The author notes the “often dubious” offsets in which the EU will also dabble as part of the new wünder-policies that will supposedly bring them (on paper) to their promise — without noting that an analysis of the EU’s numbers and claims make plain that nearly all of its -8 percent “reduction” will come from such offsets. Depending on the depth of the global recession, EU-15 emissions are on track to be at or around 1990 levels, not below them. So even with the accounting stunt of the 1990 baseline, Europe will miss its target.

 

The piece goes on to note that, despite Europe’s hidden success story, Japan’s emissions just hit a record high, “But Japan also doesn’t have a mandatory cap or tax on company emissions — steelmakers and manufacturers have resisted one.
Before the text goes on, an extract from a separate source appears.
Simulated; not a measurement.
{"material": "amorphous Si₀.₇Y₀.₃O₁.₈₅ on InGaAs₂", "family": "amorphous insulators on silicon, germanium and other cubic channels", "design": {"channel": "InGaAs2", "host": "Si", "guest": "Y", "share": 0.3, "nitrogen": 0}, "what": "one cell of amorphous Si₀.₇Y₀.₃O₁.₈₅", "formula": "Y12O74Si28", "method": "Quenched from the melt with the learned potential PET-MAD, which also gave the vibrations, and relaxed with its cell in r²SCAN (our DFT code). The gap with vibrations is from one snapshot, so its difference from the gap at rest is noisy. A gap is at Γ. It passes over one filled level for every 20 anions, and up to as many empty ones that are spread over fewer than ten atoms. The optical permittivity is from r²SCAN in VASP.", "check_against_measurements": {"summary": "This method failed its check, against internal photoemission from one group on 12 channels and photoemission from seven groups on silicon. Between channels, a change in the insulator's conduction edge over the channel's valence edge was 0.68 eV off (root mean square), where 0.5 was allowed and predicting no change gives 0.70. A change of insulator was 0.69 eV off for electrons, against 0.64, and 0.87 for holes, against 0.92. Without silica, both were about twice as far off as predicting no change. Against internal photoemission, the conduction edges of insulators other than silica lay 0.5 eV too low on silicon, on average, and 0.5 eV too high on germanium. Barriers for holes were 0.7 eV too high on average, and Al₂O₃'s and HfO₂'s on silicon 0.9 to 2.3 eV too high. Nine of the alloy channels weren't compared, SiGe among them. The channel's gap, which the barrier for electrons subtracts, is unchecked, as are the density, the permittivity and the bonds.", "properties": {}}, "caveats": ["By our own rule, a cell is partly crystallised if its cations' strongest Bragg peak is over half a perfect crystal's. Glassy ones have 0.15 to 0.4 of it, and some lie between.", "The hybrid's gaps of these glasses can miss those of real films by about 2 eV either way. Silica's is 9.9 eV against a measured 8.9 (Afanas'ev and Stesmans, 2000)."], "quench_ps": 13.8, "partly_crystallised": false, "density_g_cm3": 3.095, "optical_permittivity_zz": 2.581, "gap_ev": {"r2scan": 4.826, "hse06": 5.94, "dielectric_dependent_pbe0": 8.024, "dielectric_dependent_pbe0_with_vibrations": 7.589}, "cations": {"Si": {"anions_around": 4.036, "median_bond_angstrom": 1.629}, "Y": {"anions_around": 6.167, "median_bond_angstrom": 2.296}}, "largest_force_left_ev_angstrom": 0.025, "structure_from_learned_potential": {"lattice_angstrom": [[11.78, 0.0, 0.0], [0.0, 11.78, 0.0], [0.0, 0.0, 11.78]], "sites_fractional": [["O", 0.6633, 0.0199, 0.2225], ["Si", 0.398, 0.8661, 0.1306], ["O", 0.0887, 0.6269, 0.1188], ["O", 0.7774, 0.577, 0.2328], ["Si", 0.7804, 0.3446, 0.9071], ["O", 0.6235, 0.8078, 0.5367], ["Y", 0.8996, 0.6976, 0.1667], ["O", 0.0104, 0.4443, 0.1656], ["Si", 0.1384, 0.5111, 0.1989], ["O", 0.1457, 0.0801, 0.1544], ["O", 0.4961, 0.85, 0.0404], ["Si", 0.5527, 0.8007, 0.4167], ["O", 0.1813, 0.3782, 0.2652], ["Y", 0.4901, 0.9136, 0.6538], ["O", 0.7177, 0.131, 0.0364], ["O", 0.6726, 0.1994, 0.4771], ["Si", 0.8465, 0.5866, 0.8692], ["Si", 0.9453, 0.1965, 0.7626], ["O", 0.2731, 0.1759, 0.6353], ["Y", 0.1693, 0.1583, 0.3389], ["O", 0.3997, 0.5661, 0.9621], ["O", 0.0472, 0.867, 0.1456], ["O", 0.9113, 0.2381, 0.637], ["O", 0.6461, 0.3254, 0.9043], ["O", 0.2696, 0.5195, 0.1389], ["Y", 0.4429, 0.7304, 0.9132], ["O", 0.2916, 0.94, 0.0746], ["O", 0.3445, 0.9664, 0.7684], ["Y", 0.3365, 0.6327, 0.3111], ["O", 0.3298, 0.1635, 0.0472], ["O", 0.0697, 0.2493, 0.7981], ["Y", 0.8674, 0.5255, 0.3927], ["O", 0.2512, 0.3742, 0.8283], ["O", 0.8679, 0.2788, 0.419], ["O", 0.3187, 0.7828, 0.6721], ["O", 0.3972, 0.4565, 0.3449], ["O", 0.1226, 0.8944, 0.7303], ["Si", 0.2483, 0.8657, 0.7685], ["Y", 0.9534, 0.9157, 0.661], ["O", 0.847, 0.365, 0.0272], ["O", 0.0704, 0.4606, 0.7278], ["Si", 0.3497, 0.4409, 0.7485], ["Si", 0.937, 0.1968, 0.5078], ["O", 0.9096, 0.5723, 0.9944], ["Si", 0.7321, 0.2765, 0.3804], ["Si", 0.7397, 0.7252, 0.5592], ["Y", 0.6112, 0.5497, 0.3026], ["O", 0.4214, 0.3673, 0.0705], ["O", 0.9768, 0.5678, 0.5485], ["O", 0.4646, 0.2351, 0.5287], ["O", 0.4621, 0.202, 0.8352], ["Si", 0.2353, 0.0631, 0.0482], ["O", 0.6184, 0.275, 0.688], ["O", 0.7959, 0.8787, 0.8051], ["Si", 0.4131, 0.2429, 0.1257], ["Si", 0.5496, 0.3004, 0.8066], ["O", 0.5325, 0.1837, 0.1434], ["O", 0.8503, 0.8014, 0.5668], ["O", 0.3343, 0.391, 0.6229], ["Si", 0.2667, 0.6564, 0.6375], ["Si", 0.3381, 0.9147, 0.3685], ["O", 0.8274, 0.9178, 0.344], ["Si", 0.1117, 0.3779, 0.8272], ["Si", 0.0256, 0.0011, 0.1618], ["O", 0.4856, 0.5642, 0.1684], ["O", 0.5738, 0.063, 0.6265], ["O", 0.8068, 0.4599, 0.8333], ["O", 0.9368, 0.6305, 0.7737], ["O", 0.0278, 0.8926, 0.4718], ["O", 0.7477, 0.6791, 0.8967], ["O", 0.9382, 0.0622, 0.7796], ["O", 0.4487, 0.8883, 0.4582], ["Si", 0.938, 0.9689, 0.4036], ["Si", 0.3066, 0.3609, 0.3235], ["O", 0.4184, 0.9216, 0.2534], ["O", 0.066, 0.1976, 0.4765], ["O", 0.0584, 0.4117, 0.9488], ["O", 0.8956, 0.0609, 0.5026], ["O", 0.4763, 0.4188, 0.7935], ["Si", 0.3972, 0.5042, 0.0825], ["O", 0.7858, 0.8461, 0.1374], ["Si", 0.0218, 0.5783, 0.6756], ["Si", 0.3356, 0.2679, 0.5604], ["O", 0.1769, 0.0597, 0.9284], ["Si", 0.729, 0.9034, 0.2465], ["O", 0.941, 0.0481, 0.0701], ["Si", 0.7099, 0.7712, 0.7966], ["O", 0.1553, 0.5807, 0.3184], ["O", 0.6987, 0.4079, 0.3827], ["O", 0.1288, 0.6676, 0.6651], ["O", 0.7219, 0.227, 0.2525], ["Si", 0.6627, 0.1421, 0.1596], ["O", 0.2613, 0.7892, 0.8847], ["O", 0.8455, 0.2352, 0.8516], ["Y", 0.292, 0.1466, 0.8099], ["O", 0.5004, 0.6788, 0.3909], ["O", 0.9525, 0.6779, 0.3359], ["O", 0.3316, 0.7447, 0.1435], ["O", 0.2732, 0.6303, 0.5071], ["Y", 0.0952, 0.7121, 0.4405], ["O", 0.0043, 0.0362, 0.2979], ["O", 0.2718, 0.291, 0.4394], ["Si", 0.9586, 0.4463, 0.039], ["O", 0.6339, 0.8246, 0.3101], ["O", 0.3252, 0.576, 0.7347], ["Si", 0.5833, 0.191, 0.5821], ["O", 0.7165, 0.6841, 0.6889], ["O", 0.3505, 0.2487, 0.2493], ["O", 0.2555, 0.8063, 0.3633], ["Y", 0.8245, 0.0275, 0.9401], ["O", 0.7314, 0.6251, 0.4677], ["O", 0.2781, 0.0304, 0.397], ["Y", 0.1746, 0.7689, 0.0541], ["O", 0.5757, 0.8093, 0.7986]]}, "structure_after_r2scan": {"lattice_angstrom": [[11.697, -0.095, -0.029], [-0.095, 11.94, 0.001], [-0.029, 0.001, 11.67]], "sites_fractional": [["O", 0.6676, 0.0203, 0.2216], ["Si", 0.4029, 0.8779, 0.1308], ["O", 0.0925, 0.6299, 0.1183], ["O", 0.7746, 0.5766, 0.2328], ["Si", 0.78, 0.3458, 0.9051], ["O", 0.6277, 0.8073, 0.538], ["Y", 0.8957, 0.6971, 0.1641], ["O", 0.0081, 0.4506, 0.1679], ["Si", 0.1393, 0.5143, 0.1981], ["O", 0.1411, 0.08, 0.1529], ["O", 0.5042, 0.8701, 0.0425], ["Si", 0.5527, 0.7983, 0.4192], ["O", 0.1815, 0.3833, 0.2602], ["Y", 0.4937, 0.9106, 0.658], ["O", 0.7115, 0.1321, 0.0321], ["O", 0.6672, 0.1996, 0.4744], ["Si", 0.8467, 0.5857, 0.8689], ["Si", 0.9436, 0.1985, 0.7603], ["O", 0.2641, 0.1814, 0.637], ["Y", 0.1732, 0.1491, 0.3405], ["O", 0.4079, 0.5625, 0.96], ["O", 0.0448, 0.8683, 0.1412], ["O", 0.9113, 0.237, 0.6323], ["O", 0.6449, 0.3266, 0.9059], ["O", 0.2724, 0.5244, 0.1369], ["Y", 0.4502, 0.732, 0.9325], ["O", 0.2923, 0.9472, 0.0788], ["O", 0.3468, 0.9675, 0.7671], ["Y", 0.3385, 0.633, 0.3091], ["O", 0.3207, 0.1699, 0.0419], ["O", 0.0678, 0.2523, 0.7999], ["Y", 0.8699, 0.5279, 0.3912], ["O", 0.2521, 0.3792, 0.8285], ["O", 0.8673, 0.2666, 0.4115], ["O", 0.3216, 0.7836, 0.6732], ["O", 0.3977, 0.4553, 0.3429], ["O", 0.1251, 0.8895, 0.7352], ["Si", 0.2531, 0.864, 0.7709], ["Y", 0.9567, 0.9155, 0.6648], ["O", 0.8478, 0.3648, 0.0264], ["O", 0.0675, 0.4605, 0.7277], ["Si", 0.3518, 0.4428, 0.7469], ["Si", 0.9364, 0.1905, 0.504], ["O", 0.9101, 0.5707, 0.9948], ["Si", 0.7306, 0.2744, 0.3776], ["Si", 0.7418, 0.7237, 0.5606], ["Y", 0.6105, 0.5458, 0.3092], ["O", 0.4238, 0.3681, 0.0753], ["O", 0.9782, 0.57, 0.5484], ["O", 0.4597, 0.2329, 0.5322], ["O", 0.4603, 0.2036, 0.836], ["Si", 0.2312, 0.0642, 0.0466], ["O", 0.6194, 0.2722, 0.6881], ["O", 0.7973, 0.8762, 0.8066], ["Si", 0.4092, 0.2426, 0.1239], ["Si", 0.5492, 0.3007, 0.8058], ["O", 0.5232, 0.1738, 0.1406], ["O", 0.8547, 0.7981, 0.5707], ["O", 0.333, 0.3929, 0.6203], ["Si", 0.2711, 0.6574, 0.6384], ["Si", 0.3389, 0.9128, 0.3711], ["O", 0.8248, 0.9116, 0.3463], ["Si", 0.1122, 0.3798, 0.8275], ["Si", 0.0206, 0.9995, 0.1598], ["O", 0.4886, 0.5669, 0.1696], ["O", 0.5728, 0.0623, 0.6267], ["O", 0.8058, 0.4608, 0.8313], ["O", 0.9386, 0.6311, 0.7747], ["O", 0.0295, 0.8919, 0.4725], ["O", 0.7502, 0.6776, 0.8996], ["O", 0.936, 0.0655, 0.7776], ["O", 0.4476, 0.8817, 0.4622], ["Si", 0.937, 0.9644, 0.4047], ["Si", 0.3042, 0.3611, 0.3214], ["O", 0.4197, 0.9281, 0.2571], ["O", 0.0664, 0.1928, 0.4732], ["O", 0.0615, 0.4143, 0.9511], ["O", 0.8949, 0.0559, 0.5032], ["O", 0.4791, 0.4175, 0.7894], ["Si", 0.4006, 0.5038, 0.0825], ["O", 0.7821, 0.8419, 0.1377], ["Si", 0.0237, 0.5786, 0.6769], ["Si", 0.3312, 0.2699, 0.5613], ["O", 0.1732, 0.0536, 0.9256], ["Si", 0.7266, 0.9021, 0.2456], ["O", 0.9332, 0.0461, 0.0698], ["Si", 0.7109, 0.7684, 0.7996], ["O", 0.1566, 0.5815, 0.3195], ["O", 0.7053, 0.4057, 0.3839], ["O", 0.1333, 0.6656, 0.6698], ["O", 0.7115, 0.2298, 0.2479], ["Si", 0.6568, 0.1396, 0.1565], ["O", 0.2702, 0.7903, 0.8885], ["O", 0.8428, 0.2388, 0.847], ["Y", 0.2912, 0.143, 0.8095], ["O", 0.5015, 0.6763, 0.395], ["O", 0.9539, 0.6799, 0.3337], ["O", 0.3434, 0.7517, 0.133], ["O", 0.276, 0.6355, 0.5062], ["Y", 0.097, 0.7142, 0.44], ["O", 0.0017, 0.0317, 0.2974], ["O", 0.2689, 0.2909, 0.4376], ["Si", 0.9592, 0.4475, 0.0391], ["O", 0.6273, 0.8269, 0.3085], ["O", 0.3312, 0.5762, 0.7323], ["Si", 0.5804, 0.1893, 0.5823], ["O", 0.7151, 0.6826, 0.6909], ["O", 0.3455, 0.2478, 0.2483], ["O", 0.2554, 0.8056, 0.3554], ["Y", 0.8176, 0.03, 0.9355], ["O", 0.7321, 0.6252, 0.4679], ["O", 0.2786, 0.0249, 0.4057], ["Y", 0.1758, 0.7728, 0.0547], ["O", 0.5767, 0.8058, 0.805]]}, "run_times": ["r²SCAN and HSE06 on the channel's crystal in our DFT code (8 atoms): 279 s on 16 vCPUs (AMD EPYC).", "melt, quench and vibrations of the glass with PET-MAD, 6 runs (114 atoms): 1,018 to 1,078 s each on 4 vCPUs (Intel Xeon).", "r²SCAN relaxation of the glass in our DFT code, 6 runs (114 atoms): 362 to 572 s each on 16 vCPUs (AMD EPYC, Intel Xeon).", "levels of the glass in our DFT code, once with HSE06 and twice with dielectric-dependent PBE0, 6 runs (114 atoms): 192 to 746 s each on 16 vCPUs (AMD EPYC, Intel Xeon).", "melt and quench of the insulator on the channel with PET-MAD, 10 runs (251 atoms): 561 to 1,678 s each on 16 vCPUs (AMD EPYC, Intel Xeon).", "r²SCAN relaxation of the stack in our DFT code, 10 runs (251 atoms): 242 to 694 s each on 16 vCPUs (AMD EPYC, Intel Xeon)."]}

Instead, various sectors make entirely voluntary ‘pledges’ to cut emissions — an approach that’s likely not sustainable going forward.” Somehow, the U.S.’s superior record on slowing the rate of growth of emissions — in the absence of any self-imposed economic pain — goes unremarked. Which is, well, remarkable.

 

As the Kyoto Industry gets geared up for its battle to overcome U.S. public opposition to their emissions-reduction regime — and with the Poznan COP less than two weeks away – get used to seeing more such “journalism,” which is little more than outright cheerleading. Go team!